If you read the book. You will see that when Jonathan Harker comes to the castle the door is opened … there in front of [him] stood a very old man, a very tall old man, with white hair and a white moustache, a long white moustache, dressed entirely in black from head to foot, without a speck of colour. Now that's Stoker. It's not hammer. I was in black. But afterwards, they gave me a red line to the cape, which I thought spoiled it. So I'm physically wrong in those. … I did do a film, which unfortunately wasn't at all good … in which I … appear exactly as described by Stoker. And I got younger during the entire film, younger and younger and younger.
Presenter asks
14:55You were too tall to be an actor and your mother didn't want you to be an actor. Tell me about your stage debut in Worthing rep.
It was one play a week for several weeks on end. Marvellous training, of course, but the problem with that sort of thing is that after a while you end up giving the same performance in every play, regardless of what you're playing. … I was playing Roberto the Butler. I didn't have much to say or to do, but I made up for it. … The producer … came backstage, opened the door, walked into the dressing room and said: 'oh, Christopher, I thought I'd just tell you … I'm sending the rest of the cast home. You can finish the play on your own. … you're already playing all the parts.' … I didn't know that you didn't act all the time. … I reacted to every single thing everybody did. Well, I learned the hard way.
Presenter asks
20:56You object to the word horror, you prefer fantasy. Why?

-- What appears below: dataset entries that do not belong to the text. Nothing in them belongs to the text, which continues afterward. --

Estimates, from a fitted model

compound | ML-estimated bandgap [eV]
O0.4S0.6NiN 1.5
RbH5B2Se 4.7
InP0.75As0.25 (space group No. 216) 1.1
Cu1.81Ni0.19O 2.4
K0.7Cs0.3N3 5.3
K3Si0.01AgSn2.99Se8 (space group No. 125) 1.8
LiY2Te5Pr 1.0
Nd3ReO8 1.9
# Output of a DFT surrogate for real and hypothetical materials (not calculations)

crystal, symmetry, system, functional, remark, result
orthorhombic CuRb2O2, "Immm, orthorhombic", -, ML-r²SCAN+U, -, estimated bandgap energy 1.4 eV
Pt, Fm-3m, dilute Cu solute, ML-r2SCAN meta-GGA, -, solution energy relative to the elemental solute -0.4 eV
Mg2BeSe2S, Cmc21, -, ML-r2SCAN meta-GGA, without LO-TO splitting, ω_max(Γ) 488 1/cm
trigonal Nb2Ca4O9 (10-12), "P-3c1, trigonal", from the bulk band edges, ML-HSE06 hybrid DFT, -, ionisation energy 7.0 eV
a-SiO2/a-HfO2 heterostructure with a ternary oxide interlayer of 50 cation% Nd and 50 cation% W, -, -, ML-r2SCAN meta-GGA, a learned potential made the glass; this method failed a lab check; the HfO2 is largely crystalline, gate threshold voltage shift -0.35 V
TiSb electrode on ZrO2, -, -, ML-r2SCAN meta-GGA, a learned potential made the glass, unrelaxed work of separation 1.6 J m⁻²
tetragonal Ca3Sr2Te5, "P-4, tetragonal", "calcium vacancy hopping, ion charge: 2, path: the easiest", ML-r²SCAN+rVV10 on a learned potential's paths, -, diffusion energy barrier 1.4 eV
orthorhombic AlMn2Si, "Pmmm, orthorhombic", -, ML-r2SCAN meta-GGA, -, bare plasma frequency ωpl 3.5 eV
orthorhombic Sc2SrSiO3N2, "P2_12_12_1, orthorhombic", -, ML-r²SCANh, -, ε_inf 4.4
tetragonal Ti5Sr4BaO15, "P4/mmm, tetragonal", -, ML-r2SCAN meta-GGA, -, effective mass (holes) 2.0 m_e
"β-Al1.5In0.5O3/β-Al1.25Ga0.75O3 heterostructure, strained to β-AlIn0.25Ga0.75O3 (001)", -, -, an ML model of a dielectric-dependent hybrid+SOC, this method failed a lab check, CBM of the second layer relative to the first layer 0.3 eV
tetragonal Rh2SOF2, "P4/m, tetragonal", -, ML-r2SCAN meta-GGA, -, electron effective mass 1.3 m_e
monoclinic BiYSr3, "P2_1/m, monoclinic", -, ML-r2SCAN meta-GGA, -, bare plasma frequency ωpl 1.3 eV
orthorhombic InBa6Si3B6, "Pmma, orthorhombic", -, ML-r2SCAN meta-GGA, -, bare plasma frequency ωpl 2.2 eV
orthorhombic Mg2BO3F, "Pnma, orthorhombic", fluorine-site vacancy (VF), ML-DD-RSH-CAM, further charges may be stable, E(0/−) - E_VBM 7.1 eV
rhombohedral Sr3Li2O4 (10-17), "R-3m, rhombohedral", -, ML-r2SCAN meta-GGA, -, γ_surf 0.7 J m⁻²
tetragonal CuCo3Ac2Ge4, "P-4, tetragonal", -, ML-r2SCAN meta-GGA, -, E_f -0.4 eV/atom
Si0.6Nd0.4O1.8/GaN interface, -, -, ML-r²SCAN with hybrid band edges, a learned potential made the glass; this method failed a lab check; 4f levels left out, "conduction band offset (CBO, the insulator relative to the semiconductor) 3.0 eV"
tetragonal InCsH4, "I4_1/amd, tetragonal", hydrogen-site vacancy (VH), ML-DD-RSH-CAM, further charges may be stable, E(+/0) - E_VBM 4.4 eV
RaNb3Ag3Au3S9, Pc, -, ML-r2SCAN meta-GGA, -, ε∞ (r2SCAN) 10
cubic GaIn26As27, "F-43m, cubic", -, ML-r²SCAN+rVV10, -, E_f -0.4 eV/atom
monoclinic HgMg2Te3 (010), "Cc, monoclinic", -, ML-r2SCAN meta-GGA, -, γ_surf 0.3 J m⁻²
trigonal barium metatantalate (BaTa2O6), "P-31m, trigonal", -, ML-r2SCAN meta-GGA, -, static k value 16
"amorphous tantalum-silicon-tellurium-sulfur (12 at.% Ta, 6 at.% Si, 64 at.% Te and 18 at.% S)", -, -, ML-r2SCAN meta-GGA, a learned potential made the glass, static dielectric constant ε0 23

At the ML-r2SCAN level, HfV2Pd8 intermetallic in C2/m, #12 shows an estimated VBM–CBM gap of 0.0 eV.

At the ML-r2SCAN level, yttrium zirconium tin phosphide (Y2ZrSnP4) in P2/m, #10 shows an estimated VBM–CBM gap of 0.0 eV.

According to ML-r2SCAN, barium aluminum oxide (Ba3AlO4) in I4/mcm, #140 has an estimated VBM–CBM gap of 0.0 eV.

At the ML-r2SCAN level, Mg4Be2Zn6Cd3Te15 in P-1, #2 shows an estimated VBM–CBM gap of 2.1 eV.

A fitted model's guesses for known or invented materials (not simulated directly).

* HfWPt6 (P4/mmm): ML-r2SCAN elastic constant (C33) 365 GPa
* Al2ZnTi (P4/mmm): ML-r2SCAN elastic constant (C33) 222 GPa
* Au3Ir2Mo3FeTi6 (Pmm2): ML-r2SCAN elastic constant (C33) 313 GPa
* W2IrLa (P-1): ML-r2SCAN elastic constant (C33) 251 GPa
* Al3PtTa2 (P6_3/mmc): ML-r2SCAN elastic constant (C33) 380 GPa
* Al2Zn4MgBa (R-3m): ML-r2SCAN elastic constant (C33) 86 GPa
* Ag6LaBa2 (P6/mmm): ML-r2SCAN elastic constant (C33) 41 GPa
* WSc (Amm2): ML-r2SCAN elastic constant (C33) 187 GPa
* Gd7O12 (I-4m2): ML-r2SCAN elastic constant (C33) 193 GPa
* Pt6ZnSc (P4/mmm): ML-r2SCAN elastic constant (C33) 307 GPa
* ScSrO2F (P2_1/m): ML-r2SCAN elastic constant (C33) 130 GPa
* Ta2AgO6 (C2/m): ML-r2SCAN elastic constant (C33) 167 GPa
* V2NiSrO7 (P-1): ML-r²SCAN+U elastic constant (C33) 134 GPa
* TiY6SmSiB2 (P4/nmm): ML-r2SCAN elastic constant (C33) 109 GPa
* ZrAg2BaF8 (P2/m): ML-r2SCAN elastic constant (C33) 68 GPa
* Ta3Rh4La2Si (P-4m2): ML-r2SCAN elastic constant (C33) 194 GPa
* Cr3Ir3Hf2 (Pmmm): ML-r2SCAN elastic constant (C33) 300 GPa
* V5WTa4 (P4/mmm): ML-r2SCAN elastic constant (C33) 284 GPa
* SnKFrS3 (C2/m): ML-r²SCAN+rVV10 elastic constant (C33) 37 GPa
* Pt7AlSc12Zr16 (P4/nbm): ML-r2SCAN elastic constant (C33) 140 GPa
* Fe3Co24S40 (Cm): ML-r2SCAN elastic constant (C33) 192 GPa
* RuNiLa6 (C2/m): ML-r²SCAN+rVV10 elastic constant (C33) 47 GPa
* Ti3Hf2Ge4 (P2_1/c): ML-r2SCAN elastic constant (C33) 271 GPa
* Cr7ZnZr11Sb15 (P-3m1): ML-r2SCAN elastic constant (C33) 163 GPa
* Sn3H3NOS2 (C2/c): ML-r²SCAN+rVV10 elastic constant (C33) 40 GPa
* SrGe6N8 (Imm2): ML-r2SCAN elastic constant (C33) 249 GPa
* Co12Ca2P7 (P-6): ML-r2SCAN elastic constant (C33) 313 GPa
* Hf4Zr3Ge3C4 (Cmmm): ML-r2SCAN elastic constant (C33) 308 GPa
* Zn5NbSc6 (Immm): ML-r2SCAN elastic constant (C33) 143 GPa
* ordered TmMg0.25Zn0.75Al0.25Ga0.75 (P-62m): ML-r2SCAN elastic constant (C33) 125 GPa
* Hf4GaSi3 (Pmm2): ML-r2SCAN elastic constant (C33) 281 GPa
* Sn16Mg16TmLa7 (P4/mmm): ML-r2SCAN elastic constant (C33) 95 GPa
Values estimated by a neural network for materials that may not exist

[ML-HSE06] KRb2BN2 (No. 15): predicted electronic band gap = 2.7 eV
[ML-DD-r2SCANH with r2SCAN's spin-orbit coupling] Rb4Zn3V3O12Cl (P63): predicted electronic band gap = 7.0 eV
[ML-HSE06] ZnB12H12 (C2/c): predicted electronic band gap = 5.7 eV
[ML-HSE06+D3] Na2ZnSiSe4 (No. 5): predicted electronic band gap = 3.2 eV
[ML-HSE06] La2SiO4(HfN2) (No. 2): predicted electronic band gap = 4.0 eV
[ML-HSE06] MnSbO4 (No. 14): predicted electronic band gap = 2.4 eV
[ML-HSE06] C2H6N8O5 (P-1): predicted electronic band gap = 3.8 eV
[ML-DD-RSH-CAM with spin-orbit coupling] KGaO2 (No. 166): predicted electronic band gap = 6.6 eV
[ML-HSE06] LaGdO3 (Pnma): predicted electronic band gap = 6.1 eV
[ML-HSE06] Mn3Ga2Si3O12 (Cm): predicted electronic band gap = 3.9 eV
[ML-HSE06] KCaHgBr5 (C2/c): predicted electronic band gap = 3.5 eV
[ML-HSE06] Ca3MnBr8 (No. 166): predicted electronic band gap = 4.8 eV
[ML-HSE06] NiHg2O2I2 (P4/mbm): predicted electronic band gap = 1.6 eV
[ML-HSE06] Cs4RbBaCu2P5 (No. 6): predicted electronic band gap = 1.3 eV
[ML-HSE06] Gd3Am3MnI12 (No. 160): predicted electronic band gap = 1.2 eV
[ML-HSE06+D3] LaYMn2Co2P4 (I-4m2): predicted electronic band gap = 0.0 eV
[ML-HSE06] Mg16Cr7SbN24 (No. 6): predicted electronic band gap = 1.3 eV
[ML-G0W0 with spin-orbit coupling] Na4GaAlTa2O10 (Pmc21): predicted electronic band gap = 4.9 eV
[ML-HSE06] DyMn2O5 (No. 55) (remark: 4f levels left out): predicted electronic band gap = 3.2 eV
[ML-HSE06] ZnCd2Cu3F12 (No. 115): predicted electronic band gap = 4.9 eV
[ML-HSE06] BeBiTeP (No. 1): predicted electronic band gap = 0.7 eV
[ML-HSE06] Na3B5O9·Cl2O (No. 29): predicted electronic band gap = 5.2 eV
[ML-HSE06] CsNa2Ca2Nb5O16 (P4/mmm): predicted electronic band gap = 2.8 eV
[ML-HSE06] Zr7NbN8 (No. 225): predicted electronic band gap = 0.0 eV
[ML-HSE06] CuSc3O6 (No. 2): predicted electronic band gap = 2.3 eV
[ML-HSE06] Ba8CoRh7F40 (No. 166): predicted electronic band gap = 1.9 eV
[ML-HSE06] Rb3CaTl3Sn2S6 (No. 99): predicted electronic band gap = 1.1 eV
[ML-HSE06] Ca2BiPtO6 (No. 6): predicted electronic band gap = 0.6 eV
[ML-HSE06] ordered Mg0.25Cd0.75S (No. 215): predicted electronic band gap = 2.7 eV
[ML-HSE06] Na2SrCaBr6 (P21/c): predicted electronic band gap = 5.9 eV
[ML-G0W0 from HSE06 with spin-orbit coupling] Rb3TlO3 (C2/m): predicted electronic band gap = 3.8 eV
[ML-HSE06] Ba3Ge6Te2Se7 (No. 14): predicted electronic band gap = 1.6 eV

# Estimates from a network trained on simulations for materials that may not exist

Formula & Space group & Functional & Energy at which direct absorption first reaches 1 per micrometre [eV] \\
\hline
Ra2CaF6 & Immm & ML-r2SCAN shifted to the HSE06 gap & 8.5 \\
AlSi$_{4}$P & P3m1 & ML-r2SCAN+rVV10 shifted to the HSE06 gap & 2.5 \\
beryllium selenide (BeSe) & P4$_{2}$/mnm & ML-r2SCAN+rVV10 shifted to the HSE06 gap & 4.9 \\
SrYAuSe$_{2}$S & Cmcm & ML-r2SCAN+rVV10 shifted to the HSE06 gap & 2.2 \\
Y4Co4N7O7 & I-4 & ML-r2SCAN+U shifted to the HSE06 gap & 1.5 \\
GaGe$_{3}$C$_{3}$N & Pm & ML-r2SCAN shifted to the HSE06 gap & 3.1 \\
Bi$_{6}$CaO$_{8}$(SO$_{4}$)$_{2}$ & C2 & ML-r2SCAN shifted to the HSE06 gap + SOC & 4.0 \\
TaRhS$_{4}$ & Pmn2$_{1}$ & ML-r2SCAN+rVV10 shifted to the HSE06 gap & 1.1 \\
BaGeS$_{3}$ & P2$_{1}$/c & ML-r2SCAN+rVV10 shifted to the HSE06 gap & 3.5 \\
Ca5Sc6O14 & C2 & ML-r2SCAN shifted to the HSE06 gap & 5.6 \\
NaLa3O4Cl2 & Amm2 & ML-r2SCAN shifted to the HSE06 gap & 5.8 \\
Ca2GdFeO6 & P212121 & ML-r2SCAN+U shifted to the HSE06 gap & 2.4 \\
Ca3Ag6As4S12 & R3 & ML-r2SCAN+rVV10 shifted to the HSE06 gap & 2.7 \\
Na2NbSe3 & P-1 & ML-r2SCAN+rVV10 shifted to the HSE06 gap & 1.4 \\
B$_{18}$H$_{16}$ & P2$_{1}$/c & ML-r2SCAN+rVV10 shifted to the HSE06 gap & 6.1 \\
Ba3Ir2O6 & R-3 & ML-r2SCAN shifted to the HSE06 gap & 2.3 \\
Ge$_{18}$H$_{30}$O$_{24}$Zn$_{3}$ & C2 & ML-r2SCAN+rVV10 shifted to the HSE06 gap & 5.5 \\
GeSiAs$_{2}$ & R3m & ML-r2SCAN shifted to the HSE06 gap & 2.1 \\
MnHVO3 & P21/c & ML-r2SCAN+U+rVV10 shifted to the HSE06 gap & 2.9 \\
Y2InNbO7 & Imma & ML-r2SCAN shifted to the HSE06 gap & 4.6 \\
BiMgO(AsO$_{4}$) & P-1 & ML-r2SCAN shifted to the HSE06 gap & 5.0 \\
HoCr3P6Te2O24 & P1 & ML-r2SCAN+U shifted to the HSE06 gap & 2.6 \\
CH$_{4}$Ga$_{3}$O$_{7}$ & P-1 & ML-r2SCAN+U+rVV10 shifted to the HSE06 gap & 5.8 \\
C7H4S2ClF & P-4m2 & ML-r2SCAN+rVV10 shifted to the HSE06 gap & 3.6 \\
Ag3TaS4 & P-43m & ML-r2SCAN+rVV10 shifted to the HSE06 gap & 3.4 \\
Si$_{7}$H$_{7}$Br$_{2}$AlNO & P-1 & ML-r2SCAN+rVV10 shifted to the HSE06 gap & 2.8 \\
ReK4RbO6 & R3c, rhombohedral & ML-r2SCAN shifted to the HSE06 gap & 4.0 \\
Ba$_{2}$Sr$_{2}$Bi$_{2}$Se & I4/mmm & ML-r2SCAN shifted to the HSE06 gap + SOC & 0.7 \\
Ac$_{2}$CdCoO$_{6}$ & R-3 & ML-r2SCAN+U shifted to the HSE06 gap & 2.6 \\
potassium yttrium pyrophosphate (KYP$_{2}$O$_{7}$) & Cmcm & ML-r2SCAN shifted to the HSE06 gap & 7.9 \\
MgV2Cl6 & C2/m & ML-r2SCAN+U+rVV10 shifted to the HSE06 gap & 4.6 \\
HoAgSe$_{2}$ & P-1 & ML-r2SCAN+rVV10 shifted to the HSE06 gap & 2.4 \\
{"compound": "Al(110) (Fm-3m) grown on Sr3SnO(110) (Pm-3m)", "method": "ML-r²SCAN+rVV10", "remark": "this method failed a lab check", "work of separation per unit area [J/m^2]": 1.1}
{"compound": "Mo2B(211) (I4/mcm) grown on In4Te3(010) (Pnnm)", "method": "ML-r²SCAN+rVV10", "remark": "this method failed a lab check", "work of separation per unit area [J/m^2]": 1.6}
{"compound": "Zr(0001) (P63/mmc) grown on MgTe(10-10) (P63mc)", "method": "ML-r²SCAN+rVV10", "remark": "this method failed a lab check", "work of separation per unit area [J/m^2]": 1.5}
{"compound": "TcP3(100) (Pnma) grown on KPrO2(10-14) (R-3m)", "method": "ML-r²SCAN+rVV10", "remark": "this method failed a lab check", "work of separation per unit area [J/m^2]": 0.8}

Learned estimates of DFT results for known or invented materials (not first-principles results):

| compound | symmetry | system | functional | remark | result |
|---|---|---|---|---|---|
| triclinic Mn7Pb2Ge7F48 | P1 | - | ML-DFT (r2SCAN) | - | predicted band gap 2.51 eV |
| In0.125Al0.625Ga0.25As0.5Sb0.5/InxGa1−xSb (x = 0.0625), (001) orientation, at the in-plane lattice constant of In0.55Ga0.45As | - | - | ML-HSE06+SOC | this method failed a lab check | electron barrier from the first layer into the second -0.17 eV |
| cubic Ti6RuZn | Pm-3 | (111) surface | ML-DFT (r2SCAN) | - | work function 3.47 eV |
| a-Hf0.86Y0.14O1.93 | - | - | ML-r²SCAN with HSE06's shift | a learned potential made the glass; this method failed a lab check | predicted Tauc gap 5.49 eV |
| rhombohedral MnTcO3 | R3c | - | ML-r²SCAN, with HSE06's ε∞ | - | static dielectric constant 21.4 |
| a-SiO2/a-HfO2 (oxide layer: 75% Pm + 25% W) | - | - | ML-DFT (r2SCAN) | a learned potential made the glass; this method failed a lab check; the HfO2 is largely crystalline | threshold shift -0.403 V |
| 1L HfSe2 in contact with VTe2 | - | - | ML-r²SCAN+rVV10 | - | unrelaxed work of separation 0.27 J/m² |
| GaN/In0.1875Al0.4375Ga0.375N, (0001) orientation, at the in-plane lattice constant of Al0.625Ga0.375N | - | - | ML-HSE06+SOC | this method failed a lab check | electron barrier from the first layer into the second -0.10 eV |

# Approximate values from a learned model for possibly hypothetical materials

Mo, dilute limit of In doping / ML-DFT (r2SCAN) / solution enthalpy referenced to the pure solute element 0.8 eV
monoclinic Gd2O(CN2)2 [C2/c], O vacancy diffusion, ion charge: -2, path: the easiest / ML-HSE06 on a learned potential's paths / migration energy barrier 1.4 eV
monoclinic VSb2O5 [C2/c], at 300 K / ML-r2SCAN+U / isotopically pure κ_ph 2.5 W/m·K
Ba3CaGeN4 [P-1] / ML-DFT (r2SCAN) / electron effective mass m* 0.6 mₑ
monoclinic Sr3Nb18Si12MoW [P2/m] / ML-DFT (r2SCAN) / bulk modulus 135 GPa
PbTi0.25Ge0.75O3/AgTaO3 on BiAl0.25Sc0.75O3(001) / an ML model of a dielectric-dependent hybrid + spin-orbit coupling (remark: this method failed a lab check) / valence band discontinuity ΔE_v (positive if higher in PbTi0.25Ge0.75O3) 0.2 eV
CaMoO3 [Pnma], neutral Ca vacancy, Ca-rich / ML-r2SCAN+U / E_f 5.5 eV
tetragonal KPdSe2 [I4/mmm] / ML-r2SCAN+rVV10 / formation enthalpy -0.7 eV/atom
rhombohedral La6TeO12 [R-3] / ML-evGW0 / predicted band gap 5.5 eV
orthorhombic AgAlS2 [Pna21], Ag/S site exchange, charge: 0 / ML-DFT (r2SCAN) / formation energy of a close antisite pair 4.0 eV
monoclinic HfH2TeO6 [Cm] / ML-DFT (r2SCAN) / bulk modulus 71 GPa
trigonal Ca4Al7InSe16 [P-3m1] / ML-r2SCAN+rVV10 / electron effective mass m* 0.3 mₑ
ZrPt3/ZnO(0001) Schottky junction / ML-r2SCAN with HSE06 band edges (remark: this method failed a lab check) / n-SBH -0.5 eV
orthorhombic Sc6Si7OsPt6 [Imm2] / ML-DFT (r2SCAN) / plasma energy ħω_p 2.2 eV
monolayer GaTe on NiAl(110) / ML-r2SCAN+rVV10 with HSE06 band edges (remark: this method failed a lab check) / n-SBH 0.6 eV
cubic LiPd3 [Pm-3m], (111) surface plane / ML-DFT-LDA / work function Φ 4.9 eV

Horror sounds nauseating, foul, revolting, chilling. I mean really chilling. And I'm an entertainer, for heaven's sake, and it's imaginary. It's an imaginary character and an imaginary story. And of course they were very moral, those stories, because the cross always won, didn't it?
Presenter asks
31:47Do you find the image of life on a desert island enticing? Can you rough it?
Oh, good heavens, yes. I've been roughing it since I was sixteen when I had to leave school … I had to get a job, instead of continuing in my studies, and I went into my first job, which was a messenger boy, office boy, in the city, at a pound a week. … So this suave image … is a bit of a front, isn't it? No, I think you are what you are. … people think I'm a bit aloof … Part of that's my height and perhaps some of the parts I've played. … I've always had to cope. … Being on a desert island … would be absolutely wonderful. … I would probably … start designing a golf course. … assuming that I no longer had a family … I could cope.
“If people only think of me as having done that, and nothing else. I don't mind because there are over two hundred other films which disprove the fact that I am committed and shackled to the playing of one particular role in one particular kind of film.”
“I have sung in films. I have sung in concert things with amateur groups and professional groups. And I've even sung with the man himself.”
“It's the greatest disappointment of my entire life because it's a gift wasted.”
“I did not know that you didn't act all the time. My point being that if somebody came in and said 'It's raining up outside …' I would practically put up an umbrella to go with the rain inside the house. … I reacted to every single thing everybody did. Well, I learned the hard way.”
“Everything is out there in the open, everything is shown, nothing is left to the imagination. Like Hitchcock … What you don't see that is much more frightening than what you just do see. … An open door … the most frightening thing on the screen.”